In a business and climate conference on Thursday, Saudi Arabian Oil Minister Ali al-Naimi ruled out the possibility of reducing reliance on fossil fuels in the short run. In recent times, environmentalists have expressed concerns regarding carbon emissions and are hence urging companies to use more environmental-friendly forms of energy.
According to Mr. Naimi, transitioning from fossil fuels to alternative energy right now does not make much economic sense. Speaking to the Wall Street Journal, he stated: “You say decarbonize. Are you willing to have me go back home and shut all the oil wells? Can you afford that today? What will happen to the [oil] price if today I remove 10 million barrels per day of the market.”
Mr. Naimi indicated that with substantial developments in technology, renewable forms of energy -such as solar energy- would become more competitive, but in the long run. He also argued that Asian and African markets are not yet ready for this transition.
The ramped up crude production from US shale drilling, and the Organization of Petroleum Exporting Countries’ (OPEC) decision to maintain output at 30 million barrels per day, caused crude prices to plunge more than 50% in the second half of last year. On Friday, the US benchmark for crude at around 5:31 AM EDT was down 0.56% at $60.38 per barrel, while Brent was down 0.71% at $66.07 per barrel.
While Saudi Arabia has massive crude oil reserves, Mr. Naimi indicated the possibility of the country reverting towards solar and wind energy in the long run. As reported by the Financial Times, Mr.Naimi said: “In Saudi Arabia, we recognize that eventually, one of these days, we are not going to need fossil fuels. I don’t know when, in 2040, 2050 or thereafter.”
Saudi Arabia currently consumes 10 million barrels of oil per day, which is 25% of the global crude oil production. Its consumption alone is greater than the total US oil production. The major demand for Saudi Arabia’s crude oil has led analysts at Citigroup to believe the company will become a net importer of crude oil by 2030. The country is thus aiming to broaden its horizon and start exporting fossil fuels in the coming years.
Currently, for renewable forms of energy to become a success would be a great challenge. According to the Financial Times, around one billion people worldwide do not have access to electricity, so strong demand for fossil fuels is expected to exist. Mr.
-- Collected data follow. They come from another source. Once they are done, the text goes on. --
Simulation summary

compound, space group, case, functional, result
ordered TiTa0.5Nb0.5O4, "Pnc2, no. 30", -, LDA, largest atomic spin magnetic moment 0.005 Bohr magnetons
Mn6SiSnC2, P4/mmm, on the lattice of Mn6GaSnC2, rSCAN, mean density of states in a window of roughly ±0.2 eV centred on E_F 0.719 states/eV per atom; degree of spin polarisation around E_F -35.27 %; largest atomic spin magnetic moment 2.719 Bohr magnetons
First-principles data

* the reaction CCHCHCHO* → CCHCHCO* + H* on Ru(10-11): r2SCAN+rVV10//rev-vdW-DF2 (remark: the same calculation in rev-vdW-DF2 missed its lab check) barrier height from the adsorbed reactant to the transition state 0.25 eV
* elementary step CH₃C(CH₂)N* + * → CH₃C(CH)N* + H* on Mo(110): rev-vdW-DF2 (remark: this method missed its lab check) barrier height from the adsorbed reactant to the transition state 0.45 eV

First-principles data

Calculations on Ir2 Nb1 (I4/mmm, tetragonal) with HSE06 hybrid DFT (remark: doubtful: it relaxed to a cell whose proportions differ from the given one's by over 8%) yield a volume per atom of 16 A^3/atom.
With optB86b-vdW, we obtain for thortveitite-type scandium disilicate (under uniaxial strain of +0.5% in the [001] direction) a volume per atom of 12 A^3/atom. Measurements on unstrained Sc2Si2O7 (C2/m) find a volume of 11.47 Å³/atom (diffraction).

Calculated properties

hexagonal Sc7As3 in P63mc / DFT-PBE / ρ_calc 4.25 g/cc / decomposition energy ΔE_d (compound minus competing phases) 13 meV per atom / E_coh per atom 4.66 eV atom⁻¹ / Fermi-level density of states 0.86 per eV per atom; vs measured: Sc7As3 (tetragonal, I4/mcm): density = 4.31 g/cm³ (X-ray density, X-ray diffraction)
AcCrAsH in P4/nmm / DFT-r2SCAN / computed E_gap 0.00 eV
hexagonal HfTc3B2 in P6/mmm / DFT-r2SCAN / magnetic moment per atom 0.00 μ_B/atom
orthorhombic V2B in Cmcm / DFT-r2SCAN / magnetic moment per atom 0.00 μ_B/atom
triclinic Lu3YTeSe5 in P1 / optB86b-vdW / magnetic moment per atom 0.00 μ_B/atom
tetragonal CaNi2Ga2 in I4/mmm / DFT (LDA) / cell volume per atom 15.5 Å³/atom
Sc2Mn in I4/mcm / DFT-PBE / max. atomic moment 2.31 μ_B / μ_0M 0.29 T / magnitude of the spin polarization at the Fermi level 18 % / ferromagnetic stabilization energy relative to the lowest competing magnetic order 22 meV per magnetic atom
half-Heusler LaAuPb / DFT-PBE / magnetic moment per atom 0.00 μ_B/atom
cubic CsFeO2, transition: Néel / r²SCAN+U fit to orders / T_N^MF (total-energy mapping) 1533 K / θ_CW (fit to energies of magnetic configurations) -1680 K / magnon bandwidth from energy mapping 156 meV / spin-wave velocity v_sw from exchange constants fitted to different magnetic orders 50.6 km/s
rhombohedral Ta3Ni6Ga2 in R-3m, nonmagnetic calculation / DFT-r2SCAN / cell volume per atom 13.0 Å³/atom
orthorhombic CaYCo2O6 in Imm2 / DFT-r2SCAN / magnetic moment per atom 0.10 μ_B/atom
iodargyrite (AgI) / DFT-r2SCAN / ρ_calc 5.48 g/cc / decomposition energy ΔE_d (compound minus competing phases) -82 meV per atom / E_coh per atom 2.37 eV atom⁻¹; vs measured: density = 5.67 g/cm³ (β, wurtzite); AgI (phase not stated): cohesive energy = 2.348 eV per atom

Task: estimate the RPA@r2SCAN result for ordered PtAl0.5Ga0.5 [P4/mmm] (remark: doubtful: the cell and its end members may not have kept one structure).
Answer: mixing energy relative to PtAl and PtGa in the Pm-3m structure 8.624 meV/atom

RPBE on r2SCAN geometries gives Zn on Ti's site in amorphous Ti42C17N41 (mean over sites) (remark: not checked against measurements; a learned potential made the glass; some hops end in hardly any well; other atoms move most in some hops; some hops differ from the host atom's; sites were chosen for an easy hop of the host's atom) a relative activation energy for vacancy hopping vs Ti (barrier difference less binding) of -1.31 eV.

Simulation summary

crystal, symmetry, case, functional, remark, result, lab value
LiInPI, R3m, -, PBE+D3(BJ), doubtful, harmonic mean of the directional hole effective masses 0.383 m_0, -
trigonal ordered ZnS0.625Se0.375, "P3m1, No. 156", +2% biaxial strain parallel to (0001), DFT-r2SCAN, -, average electron effective mass 0.17 m_0, -
orthorhombic PbGeO4, "Cmmm, No. 65", -, SCAN, -, ΔE_f -1.30 eV/atom, -
niningerite (magnesium monosulfide), -, "-1.5% strain along the [001] axis, no transverse cell relaxation", DFT-PBEsol, -, minimum optical phonon frequency ω_min at the Γ point (imaginary modes negative) 241.6 cm⁻¹; average electronic part of the relative permittivity 5.480; directionally averaged long-wavelength refractive index 2.341; birefringence (n_e − n_o) -0.009, "unstrained MgS (Fm-3m): refractive index 2.271 (at 589 nm, 298 K); unstrained MgS (rock salt, Fm-3m): electronic permittivity 5.1"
Simulation summary

GW (G₀W₀@PBEsol) predicts that IrNbS (Pmn2_1, #31) (remark: doubtful) has a calculated lowest direct band-gap energy E_dir of 1.081 eV.

GGA-PBEsol predicts that Ru2Nb2CN3 (I4/mmm, #139) (at a pressure of 10 GPa) has a density of states N(E) averaged over approximately EF ± 0.2 eV of 0.606 states/eV per atom.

DFT results

1. 3C-silicon carbide, O_C, in the growth environment that most promotes this defect: r2SCAN with HSE06 band edges (remark: further charges may be stable) midgap formation energy 1.55 eV
2. Zn2GaPN4 (I-4), N on Zn's site, site 2a at 0 0 0, in equilibrium with the phases into which the crystal would decompose: r2SCAN with HSE06 band edges (remark: further charges may be stable) midgap formation energy 7.79 eV
3. BaO10Sc2Si3 (P21/m), K_Ba, in the growth environment that most promotes this defect: r2SCAN with HSE06 band edges (remark: further charges may be stable) midgap formation energy -0.49 eV
4. K3ErSi3O8(OH)2 (Pnma), O vacancy, site 8d at 0.13 0.02 0.91, in the growth that favours it most: r2SCAN with HSE06 band edges (remark: further charges may be stable) midgap formation energy 1.96 eV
DFT results

monoclinic ordered Hf0.25Zr0.75C (C2/m, monoclinic), -1.5% equibiaxial strain in (010); RPBE; mean density of states in a window of roughly ±0.2 eV centred on EF: 0.145 states/eV per atom; strain energy: 9.308 meV per atom; avg. in-plane stress (+ = tension): -7.779 GPa
hexagonal ZrSe (P63/mmc, hexagonal), using the ZrTe cell parameters; LAK; mean density of states in a window of roughly ±0.2 eV centred on EF: 0.528 states/eV per atom
HfWMo2N4 (P2/m); DFT (PBE); mean density of states in a window of roughly ±0.2 eV centred on EF: 0.447 states/eV per atom
monoclinic NiFeBr4 (C2/m, monoclinic); rev-vdW-DF2; mean density of states in a window of roughly ±0.2 eV centred on EF: 0.738 states/eV per atom; spin polarization around the Fermi energy: -99.95 %; maximum spin magnetic moment on a single atom: 3.489 Bohr magnetons
tetragonal ordered Cd0.5Zn0.5O (P4mm, tetragonal), using the SnZnO2 cell parameters; r2SCAN+rVV10; mean density of states in a window of roughly ±0.2 eV centred on EF: 0.176 states/eV per atom; average Fermi velocity: 4.961 10⁵ m/s
orthorhombic WV (Cmmm, orthorhombic), -3% equibiaxial strain in (001); DFT (PBE); mean density of states in a window of roughly ±0.2 eV centred on EF: 0.856 states/eV per atom; average Fermi velocity: 5.150 10⁵ m/s; strain energy: 32.21 meV per atom; avg. in-plane stress (+ = tension): -11.80 GPa
trigonal SnVSe4 (P3m1, trigonal), using the VSnS4 cell parameters; DFT-LDA; mean density of states in a window of roughly ±0.2 eV centred on EF: 0.423 states/eV per atom; spin polarization around the Fermi energy: 15.26 %; maximum spin magnetic moment on a single atom: 0.836 Bohr magnetons
cubic elpasolite VKRb2F6, uniaxial strain ε = -1.2% along [111]; WC; mean density of states in a window of roughly ±0.2 eV centred on EF: 0.755 states/eV per atom; spin polarization around the Fermi energy: 100 %; maximum spin magnetic moment on a single atom: 1.493 Bohr magnetons
rhombohedral InBSb2 (R3m, rhombohedral); DFT (r2SCAN); mean density of states in a window of roughly ±0.2 eV centred on EF: 0.154 states/eV per atom; average Fermi velocity: 4.375 10⁵ m/s
orthorhombic Mo6W (Fmmm, orthorhombic), +0.75% equibiaxial strain in (001); r2SCAN+rVV10; mean density of states in a window of roughly ±0.2 eV centred on EF: 0.516 states/eV per atom; strain energy: 2.538 meV per atom; avg. in-plane stress (+ = tension): 3.458 GPa
cubic RhAl3N (Pm-3m, cubic), using the Fe3RhN cell parameters; DFT (PBE); mean density of states in a window of roughly ±0.2 eV centred on EF: 0.268 states/eV per atom; Voigt–Reuss–Hill shear modulus: 63.01 GPa; E_VRH: 172.8 GPa; single-crystal elastic constant C11: 272.7 GPa; single-crystal elastic constant C12: 200.5 GPa; single-crystal elastic constant C44: 91.44 GPa
cubic AgAl (Pm-3m, cubic); DFT (PBEsol); mean density of states in a window of roughly ±0.2 eV centred on EF: 0.453 states/eV per atom; average Fermi velocity: 8.524 10⁵ m/s
Bi2TeI2, 2D slab; PW91; mean density of states in a window of roughly ±0.2 eV centred on EF: 0.569 states/eV per atom
tetragonal AlRuLa2O6 (I4/m, tetragonal); DFT-LDA; mean density of states in a window of roughly ±0.2 eV centred on EF: 0.466 states/eV per atom; spin polarization around the Fermi energy: -68.64 %; maximum spin magnetic moment on a single atom: 0.687 Bohr magnetons
NbSiC2 (P-4m2); DFT (r2SCAN); mean density of states in a window of roughly ±0.2 eV centred on EF: 0.652 states/eV per atom; average Fermi velocity: 3.384 10⁵ m/s
monoclinic ordered Zr0.5Ti0.5Se2 (P2/m, monoclinic); PBE+D3(BJ); mean density of states in a window of roughly ±0.2 eV centred on EF: 0.217 states/eV per atom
Calculated properties

compound  symmetry  case  theory  energy to release solid magnesium in the random phase approximation [eV per Mg atom]
Mg4PdPt  I422  reaction: release_Mg  the RPA on a reaction (on r2SCAN's orbitals)  0.15
Mg4Rh7P6  Im-3m  -  the RPA on a reaction (on r2SCAN's orbitals)  1.13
Computed values

Calculations on the neutral sulfur self-interstitial in Nb2TiPtS8 (P3m1) (pure-element reservoirs, 36-atom supercell) with rVV10 yield a defect formation enthalpy ΔHf of 1.4 eV.
With r2SCAN+rVV10, we obtain for a neutral selenium-on-sulfur antisite (site 2 of 2) in ordered PbS0.75Se0.25 (R-3m) (pure-element reservoirs, 32-atom supercell) a defect formation enthalpy ΔHf of 0.2 eV.
Calculations on a neutral Se-on-Mo antisite in EuMo6Se8 (R-3) (30-atom cell, from the pure elements) with PBEsol yield a defect formation enthalpy ΔHf of 2.4 eV.
With LDA, we obtain for a neutral vacant selenium site (site 1 of 5) in ordered ZnS0.125Se0.875 (P1) (pure-element reservoirs, 32-atom supercell) (remark: doubtful: it includes the strain energy of another functional's geometry) a defect formation enthalpy ΔHf of 4.0 eV.
With r2SCAN+rVV10, we obtain for a neutral vacant gallium site (8-fold site) in Ga3Co4Fe (P4/mmm) (pure-element reservoirs, 32-atom supercell) a defect formation enthalpy ΔHf of 2.4 eV.
Calculations on neutral hydrogen in an interstitial position in Hg3Cs2Ge2S8 (P-1) (pure-element reservoirs, 30-atom supercell) with MACE-MPA-0 (machine-learned potential) (remark: doubtful: it relaxed to a cell whose proportions differ from the given one's by over 8%) yield a defect formation enthalpy ΔHf of 0.1 eV.
Calculations on a neutral S vacancy in CaLaCuSSe2 (Cmcm) (36-atom cell, from the pure elements) with MACE-MPA-0 (machine-learned potential) yield a defect formation enthalpy ΔHf of 4.1 eV.
With r2SCAN+rVV10, we obtain for a neutral arsenic-on-aluminum antisite (site 1 of 2) in Al2Ga2In3As7 (P1) (pure-element reservoirs, 28-atom supercell) a defect formation enthalpy ΔHf of 2.6 eV.
With HSE06, we obtain for a neutral vacant gallium site in Ga2CuMg6 (P-62m) (pure-element reservoirs, 27-atom supercell) (remark: doubtful: it includes the strain energy of another functional's geometry) a defect formation enthalpy ΔHf of 0.8 eV.
Calculations on a neutral vacant ruthenium site (7-fold site) in Pt2Ru3La8 (P-1) (pure-element reservoirs, 26-atom supercell) with r2SCAN yield a defect formation enthalpy ΔHf of 0.8 eV.
Calculations on a neutral molybdenum-on-tantalum antisite (site 1 of 2) in Mo5Ta3 (Cmmm) (Mo-rich limit, 32-atom supercell) with HSE06 (remark: doubtful: it includes the strain energy of another functional's geometry) yield a defect formation enthalpy ΔHf of -0.1 eV.
With optB88-vdW, we obtain for a neutral vacant molybdenum site (site 1 of 3) in Mo3TaS7Te (P3m1) (pure-element reservoirs, 36-atom supercell) (remark: doubtful: it includes the strain energy of another functional's geometry) a defect formation enthalpy ΔHf of 3.4 eV.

{"compound": "body-centered cubic W", "measured": "a = 3.16 Å (powder, Debye-Scherrer X-ray diffraction), density = 19.25 g/cm³ (near STP)", "method": "PBE", "lattice constant a [Å]": 3.185, "density [g/cm³]": 18.90, "mean distance to the nearest neighbour [Å]": 2.758}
First-principles data

Ga2GeSbAs (Imm2) (wavelength: 850, thickness: 800, diameter: 10, bias: 2.8, gap: HSE06, bands: hse06) was studied in AMSET (on HSE06's bands), where its mobility of electrons in the photodiode equals 3227.9 cm²/(V s) and its mobility of holes in the photodiode equals 1488.5 cm²/(V s).

Within AMSET (on r2SCAN's bands), ordered Cd<sub>0.5</sub>Zn<sub>0.5</sub>Ge<sub>0.5</sub>Si<sub>0.5</sub>As<sub>2</sub> (I-4) (wavelength: 630, thickness: 500, diameter: 5, bias: 0, gap: HSE06, bands: semilocal) is found to have a mobility of electrons in the photodiode of 4938.8 cm²/(V s) and a mobility of holes in the photodiode of 536.8 cm²/(V s).

Within AMSET (on r2SCAN's bands), SbAsSe2S (P21/c) (wavelength: 430, thickness: 500, diameter: 20, bias: 1.2, gap: HSE06, bands: semilocal) is found to have a mobility of electrons in the photodiode of 17.3 cm²/(V s) and a mobility of holes in the photodiode of 42.5 cm²/(V s).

[r²SCAN+rVV10] slab model of the antipolar orthorhombic Pbca Hf0.5Zr0.5O2 (001) surface (free-standing, 4 cation layers), Miller indices referred to a 10.0 × 5.2 × 5.1 Å cell, alternating Hf and Zr planes, clean surface (remark: not checked against measurements): mean bond length of surface oxygen with 2 cation neighbours = 2.00 Å, average Bader charge of 2-fold coordinated surface O = -1.26 e, mean bond length of surface oxygen with 3 cation neighbours = 2.12 Å, average Bader charge of 3-fold coordinated surface O = -1.32 e, mean bond length of surface oxygen with 4 cation neighbours = 2.23 Å, average Bader charge of 4-fold coordinated surface O = -1.36 e
[r²SCAN+rVV10] freestanding (101)-oriented HfO2 thin film 8 cation layers thick, cut from the ferroelectric orthorhombic Pca2_1 phase, c-axis polarization, 1×2 surface periodicity, positive face gaining and negative face losing 1 O²⁻ per 73 Å² (remark: not checked against measurements): mean bond length of oxygen with 2 cation neighbours on the positively polarised face = 1.99 Å, average q_Bader of O bound to 2 cations (P+ face) = -1.26 e, mean bond length of oxygen with 3 cation neighbours on the positively polarised face = 2.11 Å, average q_Bader of O bound to 3 cations (P+ face) = -1.32 e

| formula | space group | case | method | remark | result |
|---|---|---|---|---|---|
| Co3 Ni4 | #146 | - | OFR2 | doubtful: it includes the strain energy of another functional's geometry | enthalpy of formation 0.00 eV atom⁻¹ |
| As2 Mo1 Ni9 | #123 | +3.6% isotropic strain within the (110) plane | LDA | - | theoretical band gap 0.00 eV |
Within r²SCAN+rVV10, CdHgSeTe (space group I2_12_12_1) is found to have a ρ_calc of 6.83 g/cm3, a formation energy ΔEcp relative to the most competing phases of 46 meV/atom and a cohesive energy of the solid of 2.20 eV atom⁻¹.
Within r²SCAN+rVV10, Ca5Cd2O7 (space group R-3m) is found to have a formation energy per atom of -2.73 eV atom⁻¹.
CrB-type IrTh(111) surface was studied in r²SCAN, where its surface energy γ equals 1.25 J/m^2.
Within DD-r²SCANH with spin-orbit coupling, F16Sr3Th3 (space group P31m) is found to have a calculated bandgap of 3.94 eV.
GeLa2Pd6 (space group Fm-3m) was studied in r²SCAN, where its mean atomic volume equals 19.3 Å3/atom.
Within r²SCAN, Cu4Ir5Pt6 (space group P3m1) is found to have a mean atomic volume of 14.0 Å3/atom.
Mg10Sb2Te7 (space group R-3m) was studied in HSE, where its calculated bandgap equals 0.94 eV.
Within HSEsol, B8Ba24FO24Sb7 (space group Cm) is found to have a calculated bandgap of 0.76 eV.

{"formula": "cubic BiCs2I6In", "sg": "Fm-3m, No. 225", "xc": "HSE06", "volume [Å³/atom]": 50.6}
{"formula": "tetragonal AgHfMgTi", "sg": "P4mm, No. 99", "xc": "revTPSS", "reflectance at 589 nm [%]": 61.23, "refractive index at 589 nm": 3.000, "extinction coefficient at 589 nm": 3.867, "refractive index at 193 nm": 0.886, "extinction coefficient at 193 nm": 2.013}
{"formula": "rhombohedral GeRu4Si3", "sg": "R3, No. 146", "xc": "PBEsol+SOC", "remark": "doubtful: the gap is so narrow that the bands may be crossed or inverted", "calculated band gap [eV]": 0.10}
{"formula": "trigonal Al3Ba2InO8", "sg": "P3, No. 143", "case": "on the lattice of Ba2Al3GaO8", "xc": "HISS", "calculated band gap [eV]": 5.49}
{"formula": "In2Al2B3N7", "sg": "Imm2", "xc": "vdW-DF-C09", "calculated smallest direct gap [eV]": 1.715}
{"formula": "tetragonal As2CaO4", "sg": "I4/mmm, No. 139", "xc": "HSE06", "mean electron effective mass [m_e]": 0.28}
{"formula": "rhombohedral Ru4SbY3", "sg": "R-3m, No. 166", "xc": "PBEsol+DMFT", "largest lasting moment of a d shell in the paramagnet [μB]": 0.070, "largest instantaneous moment of a d shell [μB]": 1.443, "mass enhancement of the quasiparticles": 1.117}
{"formula": "tetragonal ILi4N", "sg": "P4/nmm, No. 129", "xc": "rev-vdW-DF2", "remark": "without LO-TO splitting", "highest zone-center phonon frequency [cm-1]": 712}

| compound | symmetry | system | functional | calculated direct band gap [eV] |
|---|---|---|---|---|
| calcite-type InBO3 | R-3c | +1% [1-100] uniaxial strain | HSE06@PBE | 5.063 |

Naimi believes a lot more work needs to be put in place to ensure fossil fuels are burnt in a more eco-friendly way.
Although Saudi Arabia has undertaken major solar-powered projects in the past, there are concerns that the recent plunge in crude oil prices will remain unattractive. However, Mr. Naimi has dismissed these concerns, and claims solar energy to be more feasible and economic despite the downward trend in the crude oil prices.
Nike Stern, author of the 2006 UK government report, shares Mr. Naimi’s view that adopting renewable energy would take a long time. He said each country individually would have to undertake operations to ramp up their climate actions in the future.